The Mercedes driver is set to take a hefty penalty for exceeding his allowed allocation of engine components after early-season reliability woes left him short of parts.
“As far as I’m aware, we will be taking the penalty this weekend,” the Mercedes driver told reporters at the Spa-Francorchamps circuit on Thursday.
“I have no engines left.”
How many places he will drop on the grid, however, remains unclear with a team spokesman saying the Briton was expected to start at or very close to the back of the grid.
Drivers are limited to using a maximum of five power units, and the respective components that comprise them, over the course of a season.
Any breach is punished with a sliding scale of grid penalties while taking on a completely fresh power unit forces a driver to start at the very back of the grid.

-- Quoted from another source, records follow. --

formula, space group, system, functional, remark, result, measured
Ti5SnN6, C2/m, -, DFT (PBE), without LO-TO splitting, highest optical phonon frequency at Γ 571 cm^-1, -
cubic SZO, -, -, MACE-MPA-0+D3(BJ) (machine-learned potential), -, cell volume per atom 14.5 A^3/atom, SrZrO3 (Pnma): volume 13.79 Å³/atom (diffraction)
ScGeSe₂I, I4̄m2, -, DFT (LDA), -, ΔE_f -0.90 eV per atom, -
GaBP₂, R3m, -4.5% biaxial strain in the (0001) plane, DFT (r2SCAN), -, lowest q = 0 optical phonon frequency ν_opt (minus sign if imaginary) 136.3 cm^-1, -
Zr2NiZnAl2, C2/m, -3% biaxial strain in the (001) plane, DFT (PBEsol), -, calculated electronic band gap 0.00 eV, -
HfZrSe4, -, "sheet, +2% biaxial strain in its plane", DFT (PBEsol), -, average distance from each atom to its closest neighbor 2.672 Å; separation of the outermost nuclei along the surface normal 3.086 Å; d_min(Se–first shell) 2.666 Å; distance from selenium to the furthest atom in its first coordination sphere 2.693 Å, -
Li₂AgHF₂, P3̄m1, -, DFT (PBE), -, calculated electronic band gap 0.00 eV, -
BaCaVO₄, I4mm, -, r2SCAN+rVV10, -, D(E) averaged from about 0.2 eV below to about 0.2 eV above E_F 0.331 states/eV per atom; spin polarisation in the vicinity of the Fermi level 91.74 %; largest single-site spin moment (m_max) 0.956 μ_B, -
ScAu2FeO4, C2/m, +1% biaxial strain in the (001) plane, PBE0, -, largest single-site spin moment (m_max) 4.207 μ_B, -
CdZnO2, Pmc21, P1 order with 67% unlike pairs, DFT (PBEsol), -, energy relative to the Cm ordering with 58% unlike pairs -16.78 meV atom⁻¹, -
NaMgLaMoO₆, F4̄3m, -, DFT (PBE), -, cell volume per atom 12.2 A^3/atom, -
Pb₂TiSnO₆, P4mm, +1.2% biaxial strain in the (110) plane, DFT (PBE), doubtful, average electron effective mass 0.72 m₀, -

Hamilton was long aware that he would have to drop places on the grid in either Belgium or at the next race in Italy, with both held on fast circuits that offer greater opportunities for overtaking.
But the penalty dents his hopes of becoming only the third driver in history to score a landmark 50th victory this weekend.
“In terms of winning, it’s going to be very, very hard,” said the triple world champion.
“But I’ll do everything I can.”
Hamilton leads team mate Nico Rosberg by 19 points in the standings, having closed out the opening half of the season with a streak of six wins from the last seven races.
The 31-year-old, who trailed Rosberg by 43 points after May’s Spanish Grand Prix, scored the last four of those in succession and on Thursday appeared unfazed by the prospect of the penalty halting his charge.
“That (penalty) will come into play for sure,” said Hamilton.
“Otherwise, beyond that … I think I will be able to continue with the momentum that I had before the break.”